When the smoke has literally and figuratively cleared, Australia must reckon with what the experts assure us is a new reality: longer fire seasons and hotter, drier climates.

Flames engulf a home in the NSW south coast town of Lake Conjola. Picture: Matthew Abbott
Flames engulf a home in the NSW south coast town of Lake Conjola. Picture: Matthew Abbott

If Australians needed further convincing the fires ravaging the east coast this year are different than those that had gone before, the sight of exhausted holidaymakers being evacuated from the pier at Mallacoota into the bowels of HMAS Choules should do it.

Days earlier those same people huddled under blood-red skies as firefighters fought house to house and throughout the night to save the Victorian town from the monster fire front that tore a deadly path through East Gippsland.

On the NSW south coast, similar battles were fought — some won, many lost.

The historic town of Cobargo is all but gone.
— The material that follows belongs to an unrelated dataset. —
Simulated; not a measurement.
{"series": "A molecule breaks one of a surface atom's bonds (the etchant: HCl; the proton's relay: none; the surface: Ge(100)-(2×1), with one H on each dimer atom; the site: 1; the bond: to *GeH (a dimer bond); the atom's bonds to the solid: 3)", "what_changes": "the atom's end groups", "about": "These values are gathered from the members' own records, and the series may have further members that aren't given here. A pair of members is compared in the methods that have both. The methods disagree on it if two put it in opposite orders, each by more than any stated margin, and it's otherwise too close to tell if one is within that margin. Signs are counted likewise. A percentage is null where the mean size is within the margin. Agreement between methods doesn't show that they're right.", "quantities": [{"quantity": "the barrier from the lowest earlier minimum on the surface to the saddle, in eV", "methods_and_checks": ["Plane-wave PAW DFT on slabs in VASP 6.6.1, with no zero-point terms. A learned potential proposed the structures, r²SCAN+rVV10 converged them, and any other method is a single point on those. Where 19 saddles from the same search were set against experiments, mostly for small molecules on silicon and metals, r²SCAN+rVV10's energy from the gas was off by 0.38 eV on average (76% of their mean size), and too low in 18. Against seven measured activation energies of eliminations from silanes, halodisilanes and germanes in the gas, r²SCAN+rVV10 with zero-point terms was off by 0.18 eV on average (8%), and missed our mark on the changes between like reactions (0.28 eV off, or about 100% of their mean size). On those molecules ωB97M-V (7%) and CCSD(T) (5%) met our marks. The highest step of one atom's removal didn't predict the measured activation energies of eight whole etches of Si and SiO₂, and missed our mark. Four of those, all by halogens or their atoms, had a stage for which no path to a stable product was found, and the other four were off by 1.0 eV on average (about 80%). These checks, and any counts of repeated searches, are from calculations in our DFT code, another code. The quickest 15 of 28 steps that were searched afresh in both codes had the same outcomes, and their r²SCAN+rVV10 barriers and other energies differed by a mean 0.012 eV (about 1%), and at most 0.04 eV. The other 13 are pending. RPBE has no dispersion term, so can put a state that dispersion binds, as it does a large adsorbed molecule, far too high. The methods' agreement is therefore also counted without it. A value “on a cluster” is a hybrid's on the slab, corrected to the named method on a cluster that is cut from it, and so isn't independent of that hybrid's."], "members": [{"member": "F", "r²SCAN+rVV10": 1.41, "HSE06-D3(BJ)": 1.51, "rev-vdW-DF2": 1.24, "RPBE": 1.39, "ωB97M-V on a cluster": 1.69}, {"member": "H", "note": "Its own record lists a doubt.", "r²SCAN+rVV10": 1.36, "HSE06-D3(BJ)": 1.49, "rev-vdW-DF2": 1.23, "RPBE": 1.51, "ωB97M-V on a cluster": 1.61}], "agreement": {"margin": 0.03, "all methods but RPBE and ωB97M-V on a cluster": {"on_each_member's_sign": {"agree": 2, "disagree": 0}, "on_each_pair's_order": {"agree": 0, "disagree": 0, "too_close_to_tell": 1}}, "all methods": {"on_each_member's_sign": {"agree": 2, "disagree": 0}, "on_each_pair's_order": {"agree": 0, "disagree": 1}}, "HSE06-D3(BJ) against r²SCAN+rVV10": {"on_each_member's_sign": {"agree": 2, "disagree": 0}, "on_each_pair's_order": {"agree": 0, "disagree": 0, "too_close_to_tell": 1}, "mean_difference": 0.115, "mean_absolute_difference_as_percent_of_the_mean_size": 8.3, "mean_absolute_difference_in_changes_between_members_as_percent_of_their_mean_size": 60.0}, "rev-vdW-DF2 against r²SCAN+rVV10": {"on_each_member's_sign": {"agree": 2, "disagree": 0}, "on_each_pair's_order": {"agree": 0, "disagree": 0, "too_close_to_tell": 1}, "mean_difference": -0.15, "mean_absolute_difference_as_percent_of_the_mean_size": 10.8, "mean_absolute_difference_in_changes_between_members_as_percent_of_their_mean_size": 80.0}, "RPBE against r²SCAN+rVV10": {"on_each_member's_sign": {"agree": 2, "disagree": 0}, "on_each_pair's_order": {"agree": 0, "disagree": 1}, "mean_difference": 0.065, "mean_absolute_difference_as_percent_of_the_mean_size": 6.1, "mean_absolute_difference_in_changes_between_members_as_percent_of_their_mean_size": 340.0}, "ωB97M-V on a cluster against r²SCAN+rVV10": {"on_each_member's_sign": {"agree": 2, "disagree": 0}, "on_each_pair's_order": {"agree": 1, "disagree": 0}, "mean_difference": 0.265, "mean_absolute_difference_as_percent_of_the_mean_size": 19.1, "mean_absolute_difference_in_changes_between_members_as_percent_of_their_mean_size": 60.0}}}, {"quantity": "the largest rise on the whole way from the reactants to the products, any desorption included, in eV", "methods_and_checks": ["Plane-wave PAW DFT on slabs in VASP 6.6.1, with no zero-point terms. A learned potential proposed the structures, r²SCAN+rVV10 converged them, and any other method is a single point on those. Where 19 saddles from the same search were set against experiments, mostly for small molecules on silicon and metals, r²SCAN+rVV10's energy from the gas was off by 0.38 eV on average (76% of their mean size), and too low in 18. Against seven measured activation energies of eliminations from silanes, halodisilanes and germanes in the gas, r²SCAN+rVV10 with zero-point terms was off by 0.18 eV on average (8%), and missed our mark on the changes between like reactions (0.28 eV off, or about 100% of their mean size). On those molecules ωB97M-V (7%) and CCSD(T) (5%) met our marks. The highest step of one atom's removal didn't predict the measured activation energies of eight whole etches of Si and SiO₂, and missed our mark. Four of those, all by halogens or their atoms, had a stage for which no path to a stable product was found, and the other four were off by 1.0 eV on average (about 80%). These checks, and any counts of repeated searches, are from calculations in our DFT code, another code. The quickest 15 of 28 steps that were searched afresh in both codes had the same outcomes, and their r²SCAN+rVV10 barriers and other energies differed by a mean 0.012 eV (about 1%), and at most 0.04 eV. The other 13 are pending. RPBE has no dispersion term, so can put a state that dispersion binds, as it does a large adsorbed molecule, far too high. The methods' agreement is therefore also counted without it. A value “on a cluster” is a hybrid's on the slab, corrected to the named method on a cluster that is cut from it, and so isn't independent of that hybrid's."], "members": [{"member": "F", "r²SCAN+rVV10": 1.41, "HSE06-D3(BJ)": 1.51, "rev-vdW-DF2": 1.24, "RPBE": 1.39, "ωB97M-V on a cluster": 1.69}, {"member": "H", "note": "Its own record lists a doubt.", "r²SCAN+rVV10": 1.36, "HSE06-D3(BJ)": 1.49, "rev-vdW-DF2": 1.23, "RPBE": 1.59, "ωB97M-V on a cluster": 1.61}], "agreement": {"margin": 0.03, "all methods but RPBE and ωB97M-V on a cluster": {"on_each_member's_sign": {"agree": 2, "disagree": 0}, "on_each_pair's_order": {"agree": 0, "disagree": 0, "too_close_to_tell": 1}}, "all methods": {"on_each_member's_sign": {"agree": 2, "disagree": 0}, "on_each_pair's_order": {"agree": 0, "disagree": 1}}, "HSE06-D3(BJ) against r²SCAN+rVV10": {"on_each_member's_sign": {"agree": 2, "disagree": 0}, "on_each_pair's_order": {"agree": 0, "disagree": 0, "too_close_to_tell": 1}, "mean_difference": 0.115, "mean_absolute_difference_as_percent_of_the_mean_size": 8.3, "mean_absolute_difference_in_changes_between_members_as_percent_of_their_mean_size": 60.0}, "rev-vdW-DF2 against r²SCAN+rVV10": {"on_each_member's_sign": {"agree": 2, "disagree": 0}, "on_each_pair's_order": {"agree": 0, "disagree": 0, "too_close_to_tell": 1}, "mean_difference": -0.15, "mean_absolute_difference_as_percent_of_the_mean_size": 10.8, "mean_absolute_difference_in_changes_between_members_as_percent_of_their_mean_size": 80.0}, "RPBE against r²SCAN+rVV10": {"on_each_member's_sign": {"agree": 2, "disagree": 0}, "on_each_pair's_order": {"agree": 0, "disagree": 1}, "mean_difference": 0.105, "mean_absolute_difference_as_percent_of_the_mean_size": 9.0, "mean_absolute_difference_in_changes_between_members_as_percent_of_their_mean_size": 500.0}, "ωB97M-V on a cluster against r²SCAN+rVV10": {"on_each_member's_sign": {"agree": 2, "disagree": 0}, 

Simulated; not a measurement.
{"formula": "BaCu2Se2", "space_group": "Pnma", "property": "point defect", "of": {"defect": "Se vacancy", "site": ["Se", "4c", 0.341, 0.25, 0.4608]}, "method": {"name": "HSE06 supercell at one k-point, with the atoms held where r²SCAN left them after a search in PBEsol, and corrected for its size", "program": "VASP 6.6.1, with our DFT code for the band gap and the permittivities, and pydefect 0.10.1 for the correction", "known_error": "Seven anion vacancies' levels were 0.5 eV from measured ones on average."}, "notes": ["The remaining notes are on the crystal's structure and ground state.", "r²SCAN puts Cu's and Ag's filled d levels too high, so such a compound's gap is typically 0.6 to 1.1 eV too narrow, and can close."], "caution": "Some of these results are doubtful; see the notes after them.", "values": {"host_band_gap_eV": 1.69, "stable_charges": [2, 0, -1], "transition_levels": [{"charges": "+2/0", "above_valence_band_eV": 0.43, "below_conduction_band_eV": 1.26}, {"charges": "0/-1", "above_valence_band_eV": 1.45, "below_conduction_band_eV": 0.23}]}, "structure": {"cell": {"a": 9.576, "b": 4.198, "c": 10.783}, "sites": [["Ba", "4c", 0.2414, 0.25, 0.1772], ["Cu", "4c", 0.0555, 0.25, 0.8885], ["Cu", "4c", 0.0783, 0.25, 0.4572], ["Se", "4c", 0.341, 0.25, 0.4608], ["Se", "4c", 0.4788, 0.25, 0.8309]], "relaxed_in": "r²SCAN", "starting_structure": "a measured one from the Crystallography Open Database"}, "ground_state": {"method": "r²SCAN", "program": "our DFT code", "energy_above_hull_meV_per_atom": 1, "magnetic_order": "none"}, "notes_on_the_results": {"notes": ["Charges from +2 to −2 were calculated, in a supercell of 60 atoms whose images lie 9.6 Å apart. There, at one mean-value k-point, away from Γ, VASP relaxed 18 defect structures with PBEsol, and then, with r²SCAN, the best at each charge that the defect held. A relaxation stops, often at its first step in the second functional, once it is predicted to gain under 4 meV more in the first or 8 meV in the second, and that gain is counted. One that runs out of steps may have up to 50 meV left. The size correction (after Kumagai and Oba) uses a static permittivity of 15.8 to 17.5 by axis. Of two sites it is on the one that is lowest at a charge of +2, by 0.29 eV in PBEsol. Its other charges were started only there, and on another site its levels may differ.", "VASP then ran HSE06 on five of the defect's structures and on the perfect cell, with the atoms held. Those are the states that were stable in r²SCAN or might become so, and the hybrid hasn't tested any other charge. The valence-band top is the perfect cell's highest level, moved by r²SCAN's step from its k-point to the true top, and the gap of 1.7 eV is HSE06's by our DFT code.", "As the Fermi level rises through the gap, the defect's charge goes from +2 to 0, then −1. (+2/0) lies 0.43 eV above the valence-band top and 1.26 eV below the conduction-band bottom. It takes more than one electron at once (negative U), and there the charge +1 lies 0.21 eV higher. (0/−1) lies 1.45 eV above the valence-band top and 0.23 eV below the conduction-band bottom.", "Counting from the valence-band top, the study from r²SCAN's energies, in the same gap, has (+2/0) at 0.35 eV; (0/−1) at 1.40 eV; (−1/−2) at 1.66 eV.", "At a charge of +2, its 4 nearest Cu (at first 2.45 to 2.62 Å away) move about 0.4 Å outwards. At a charge of 0, one Cu atom nearby moves 2.5 Å, into the empty site, and then has 3 Cu at 2.41 to 2.48 Å and 3 Ba at 3.23 to 3.28 Å. At a charge of −1, with one unpaired electron and 48% of the atoms' spin on four Cu, one Cu atom nearby moves 2.5 Å, into the empty site, and then has 3 Cu at 2.35 to 2.40 Å and 3 Ba at 3.15 to 3.18 Å.", "At a charge of 0 and −1 it has in effect become Cu on Se's site beside a vacancy of Cu. No barrier to that change was calculated, so a plain vacancy may persist, with other levels. Only the nearest neighbours are listed, so longer bonds may be left out.", "The remaining notes are on the crystal's structure and ground state.", "An estimate puts this formula's other structure higher. It rests on a stored DFT result in our DFT code's r²SCAN+D3, shifted by a fit to the scale of our DFT code's r²SCAN. Only the shift depends on a structure that a learned potential relaxed."]}, "run_times": {"this_property": ["Our DFT code, r²SCAN single point (20 atoms, 24 k-points): 17 s on 4 vCPUs (AMD EPYC).", "Our DFT code, HSE06 single point (20 atoms, 63 k-points): 2.5 min on 32 vCPUs (AMD EPYC).", "Our DFT code, r²SCAN single point with band energies (20 atoms, 63 k-points, bands at 4 k-points): 33 s on 4 vCPUs (AMD EPYC).", "Our DFT code, r²SCAN DFPT Γ-point phonons, permittivity and Born charges with their ground state (20 atoms, 60 k-points, 220-point k-mesh for the density and further k-points of its own for the field's response): 11 min on 16 vCPUs (AMD EPYC).", "pydefect, finite-size charge corrections, 22 runs: 2 to 4 s each on 4 vCPUs, summing to 54 s.", "Its runs, timed or not, include those on the perfect crystal, and the semilocal search for the defect's structures."]}}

About 100km to the north, the community of Lake Conjola surrendered 89 homes while at nearby Sussex Inlet authorities pulled the charred remains of a fire victim from the burnt wreck of a car earlier this week.

Malua Bay, 300km south of Sydney, looked like it had been bombed, with smoke billowing in from the fire-stricken hinterland and terrified residents huddled on the beach like refugees.

In dozens of coastal towns, fresh food and water have been in short supply. Power outages have crippled communications networks.

Locals and holidaymakers lucky enough to get out were forced to endure two-hour queues at petrol stations.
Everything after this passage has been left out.